As a writer, when so many people give me the gift of their eyes by reading my work, I have a responsibility that comes with that privilege. I can’t let the readers down! Without them, I’m not a writer. I’m very lucky to have readers. They give meaning to my life. And if it means enduring the hassles of this lawsuit, well, let’s go into the fight!
KENNEDY: Has Mario Menéndez also been traveling back and forth? Are you mounting a joint defense, or are your cases being handled separately?
GIORDANO: Mario is represented by the foremost First Amendment attorney in the United States, probably the world: Marty Garbus of New York. There is a spirit of full cooperation between the defendants and attorneys, but each defendant has a slightly different set of facts to respond to, although it’s all essentially the same big set of facts and the same principles and liberties at stake. I wish I could afford Marty Garbus. I wish I could afford Tom Lesser — right now he’s defending Narco News, my first priority to defend because, as I said, it’s my child! And unless and until enough funds come in, I have to represent myself. You can’t ask any talented attorney to do a complex libel case against Akin, Gump for free, although both are doing it at less than their usual fees because they believe in the rightness of the cause and the defense of liberty. This isn’t anywhere near as simple as a criminal case. It’s a civil litigation, against sleazy attorneys from Akin, Gump whose only goal is to tie the case up in knots and delay eventual judgment, because they have to know that Banamex going to lose in the end, as long as we keep fighting. Maybe they haven’t told Banamex that fact, but they must know it themselves.
KENNEDY: Is it possible for Hernández to grind away to the point where the Bulletin ceases publication? Or is the operation small and mobile enough that it can’t be killed?

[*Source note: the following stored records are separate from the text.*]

Task: estimate the ML-r2SCAN+rVV10 result for PdWS4 (space group Pmn21).
Answer: shear modulus 17.5 GPa

Q: What does ML-r2SCAN with HSE06's shift give for amorphous 49.1Ta2O5-16.1Al2O3-13.4Bi2O3-21.4PbO (mol%) (remark: a learned potential made the glass; this method failed a lab check)?
A: The predicted Tauc gap is 4.33 eV.

Q: What does ML-r2SCAN give for CaPt8 (space group No. 2)?
A: The bulk modulus B is 209 GPa.

Task: estimate the ML-r2SCAN+rVV10 result for SnGeSF2 (space group No. 12).
Answer: hole effective mass m_p* 0.98 m₀

Q: What does ML-HSE06 give for Rb10Sr10Ta5Cl12F8 (space group No. 8)?
A: The predicted electronic band gap is 0.47 eV.

Q: What does ML-r2SCAN+rVV10 give for monolayer h-BN on Ag(110)?
A: The unrelaxed separation energy per unit area is 0.39 J/m².

Task: estimate the ML-r2SCAN+rVV10 result for FrRbNiBiSe8 (space group No. 2).
Answer: hole effective mass m_p* 3.9 m₀

Task: estimate the ML-r2SCAN+rVV10 with HSE06 band edges result for the orthorhombic PdP2O6(010)/cubic Xe(111) heterointerface.
Answer: VBO (PdP2O6 − Xe) -1.13 eV

Task: estimate the ML-r2SCAN+rVV10 result for Ir(111) on a TiSi-terminated Ti5Si3(10−11) substrate (remark: this method failed a lab check).
Answer: ideal work of separation 4.95 J/m²

Task: estimate the ML-r2SCAN+rVV10 result for Sn(101)/1L-BiOBr.
Answer: unrelaxed separation energy per unit area 0.26 J/m²

Task: estimate the ML-r2SCAN with HSE06 band edges result for Rh2Sb on Si(001), with segregated H (remark: this method failed a lab check).
Answer: electron barrier height 0.61 eV

Task: estimate the ML-r2SCAN result for the (331) surface of LiCaPdSb (space group F-43m).
Answer: fluorine adsorption energy calculated with the r²SCAN functional -2.41 eV

Task: estimate the ML-r2SCAN+rVV10 with HSE06 band edges result for a film of cubic Mo(100) on InCl(110) [Cmcm] (remark: this method failed a lab check).
Answer: electron barrier height 0.64 eV

Task: estimate the ML-r2SCAN+rVV10 result for Y2Br5Cl(-111) (space group No. 1).
Answer: specific surface energy 0.19 J/m²

Q: What does ML-r2SCAN+rVV10 give for P3121 BaZnO2(0001) on Fdd2 Ag2O3(010) (remark: this method failed a lab check)?
A: The ideal work of separation is 2.34 J/m².

Task: estimate the ML-r2SCAN+U result for GaWOF2 (space group No. 123).
Answer: effective mass of electrons 0.35 m₀

Q: What does ML-r2SCAN give for Hf7TiIn4Co (space group No. 123)?
A: The bulk modulus B is 111 GPa.

Task: estimate the ML-r2SCAN result for HfTaCo2 (space group No. 123).
Answer: shear modulus 81 GPa

Task: estimate the ML-r2SCAN+rVV10 result for amorphous 63.9SnO2-20.5Ga2O3-15.7MgO (mol%) (remark: a learned potential made the glass).
Answer: E_form -1.94 eV atom⁻¹

Q: What does ML-r2SCAN give for DyIr2B2 (space group No. 70) (remark: 4f levels left out)?
A: The predicted electronic band gap is 0.00 eV.

Task: estimate the ML-r2SCAN+rVV10 result for Ca2N/1L-GaSe.
Answer: unrelaxed separation energy per unit area 1.47 J/m²

Q: What does ML-G0W0 with spin-orbit coupling give for GaGeSe3 (space group P-31m)?
A: The predicted electronic band gap is 1.46 eV.

Q: What does ML-r2SCAN+rVV10 give for tetragonal In(101) on top of Zr5Ga3C(10-10) [P63/mcm], coincidence cell 2 (remark: this method failed a lab check)?
A: The ideal work of separation is 2.09 J/m².

Task: estimate the ML-RPBE result for the (131) surface of La2Pd4Ge3 (space group Cmce).
Answer: *OH adsorption energy ΔE from RPBE -1.13 eV

Task: estimate the ML-HSE06 result for C11H10CdN2O5 (space group No. 2).
Answer: predicted electronic band gap 4.19 eV

Task: estimate the ML-r2SCAN result for BaSrSmSbO6 (space group No. 216).
Answer: hole effective mass m_p* 2.34 m₀

Q: What does ML-r2SCAN+rVV10 with HSE06 band edges give for the monoclinic InNbO4(010)/monoclinic Ba2TiO4(001) heterointerface, coincidence cell 2?
A: The VBO (InNbO4 − Ba2TiO4) is -0.84 eV.

Q: What does ML-r2SCAN with HSE06's shift give for amorphous Nb77N23 oxide (remark: a learned potential made the glass; this method failed a lab check)?
A: The predicted Tauc gap is 3.95 eV.

Task: estimate the ML-r2SCAN+rVV10 with HSE06 band edges result for Co(0001) on a MgSiN2(100) substrate.
Answer: electron barrier height 3.14 eV

Q: What does ML-r2SCAN+rVV10 give for Pm-3m RuAl(100) on P42/mnm SnO2(100) (remark: this method failed a lab check)?
A: The ideal work of separation is 2.89 J/m².

Q: What does ML-r2SCAN give for a neutral missing Se atom in Ba2HfOsSe6 (space group No. 225) (Se-rich)?
A: The ΔE_f is 1.68 eV.

Q: What does ML-r2SCAN give for Y and Ge on each other's sites in Y2Mo2Ge2C (space group C2/m) (charge: 0)?
A: The total energy change on exchanging the positions of two nearby atoms is 4.62 eV.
# Machine-learning estimates for materials that may not exist (not simulated directly)

When CuNiSr2N (space group P4/mmm) is calculated with ML-r2SCAN, the imaginary part of the interband dielectric function at 1 eV is 13.1.

We ran ML-r2SCAN on Zr2NP (space group R-3m) and found that its imaginary part of the interband dielectric function at 1 eV is 33.6.

When MnMo2WB4 (space group Amm2) is calculated with ML-r2SCAN, the imaginary part of the interband dielectric function at 1 eV is 43.9.

We ran ML-r2SCAN on GaPt6Ca2 (space group C2/m) and found that its imaginary part of the interband dielectric function at 1 eV is 41.4.

We ran ML-r2SCAN on Al3ZnAu4Ca2 (space group P-4m2) and found that its imaginary part of the interband dielectric function at 1 eV is 36.3.

When Pb2Bi2Ce4Rb (space group P6/mmm) is calculated with ML-r2SCAN+rVV10, the imaginary part of the interband dielectric function at 1 eV is 13.8.

We ran ML-r2SCAN on MoAgSc4Mg2 (space group Fm-3m) and found that its imaginary part of the interband dielectric function at 1 eV is 33.3.

We ran ML-r2SCAN+rVV10 on Li3PdBa2Sb4 (space group P-4m2) and found that its imaginary part of the interband dielectric function at 1 eV is 12.6.

When Ga2Pd5Ca (space group I4/mmm) is calculated with ML-r2SCAN, the imaginary part of the interband dielectric function at 1 eV is 32.6.

We ran ML-r2SCAN on CrBeP (space group P-62m) and found that its imaginary part of the interband dielectric function at 1 eV is 17.9.

We ran ML-r2SCAN on Au3PdLa (space group P21/m) and found that its imaginary part of the interband dielectric function at 1 eV is 32.6.

We ran ML-r2SCAN on InZrCu2 (space group Fm-3m) and found that its imaginary part of the interband dielectric function at 1 eV is 8.0.

We ran ML-r2SCAN on Ba3SrSn12 (space group Pmm2) and found that its imaginary part of the interband dielectric function at 1 eV is 36.9.

When Rh2MoCr2ZnMn2 (space group F-43m) is calculated with ML-r2SCAN, the imaginary part of the interband dielectric function at 1 eV is 36.7.

We ran ML-r2SCAN on Ir24CoMn3 (space group R-3m) and found that its imaginary part of the interband dielectric function at 1 eV is 71.

When Nb3Ta5C (space group P63/mcm) is calculated with ML-r2SCAN, the imaginary part of the interband dielectric function at 1 eV is 47.3.

We ran ML-r2SCAN on AlZn4Pr5 (space group P4/mmm) and found that its imaginary part of the interband dielectric function at 1 eV is 27.1.

We ran ML-r2SCAN on PtZrCa (space group P4/nmm) and found that its imaginary part of the interband dielectric function at 1 eV is 13.3.

We ran ML-r2SCAN on Co8Zr3Li (space group R3m) and found that its imaginary part of the interband dielectric function at 1 eV is 49.1.

When Ga2Sn3Ca2 (space group Cmcm) is calculated with ML-r2SCAN, the imaginary part of the interband dielectric function at 1 eV is 44.1.

When La6Ag7As8Au7 (space group P-3m1) is calculated with ML-r2SCAN, the imaginary part of the interband dielectric function at 1 eV is 15.0.

We ran ML-r2SCAN on Th3Mg6GeMo9Pd15 (space group Pbcm) and found that its imaginary part of the interband dielectric function at 1 eV is 45.7.

When AlAgMg4 (space group I422) is calculated with ML-r2SCAN, the imaginary part of the interband dielectric function at 1 eV is 59.

We ran ML-r2SCAN on Nb6Sb3Te2Se (space group P-6m2) and found that its imaginary part of the interband dielectric function at 1 eV is 29.6.

We ran ML-r2SCAN on Ni3As2 (space group Ibam) and found that its imaginary part of the interband dielectric function at 1 eV is 40.5.

We ran ML-r2SCAN on In5Ba5As (space group P-6m2) and found that its imaginary part of the interband dielectric function at 1 eV is 24.8.

When InPtIrSb (space group P-3) is calculated with ML-r2SCAN, the imaginary part of the interband dielectric function at 1 eV is 22.6.

When Fe5Cr2SiO2 (space group P4/mbm) is calculated with ML-r2SCAN, the imaginary part of the interband dielectric function at 1 eV is 31.8.

We ran ML-r2SCAN on NiSrGe (space group P213) and found that its imaginary part of the interband dielectric function at 1 eV is 29.3.

When AgCd4Y (space group Pmma) is calculated with ML-r2SCAN, the imaginary part of the interband dielectric function at 1 eV is 39.9.

When YP (space group Fm-3m) is calculated with ML-r2SCAN, the imaginary part of the interband dielectric function at 1 eV is 5.10.

When Sn4ZnAl3Sr2 (space group P-4m2) is calculated with ML-r2SCAN, the imaginary part of the interband dielectric function at 1 eV is 15.3.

GIORDANO: Yes. It is possible that Narco News ceases publication of new stories because I am converted into a full-time pro se defendant. But what is already published on Narco News will remain on the Internet. That is my vow. If it has to go to a thousand mirror sites, or reconstitute itself in anothernews.com from an offshore server, well, the Internet also provides those options. But I don’t foresee any ruling from the court to shut down Narco News. It would be illegal and unconstitutional, and overturned on appeal. The law is very clear.
As for whether we can keep publishing new commentary, reports, news, and information, that is up to Civil Society. So far, Civil Society has said yes.
KENNEDY: What’s next for you and the Bulletin?
GIORDANO: Waiting for orders from headquarters. That is to say, waiting for Civil Society. Or, as Jeff said in the final words of his magnum opus: “I have no fear of this machine!”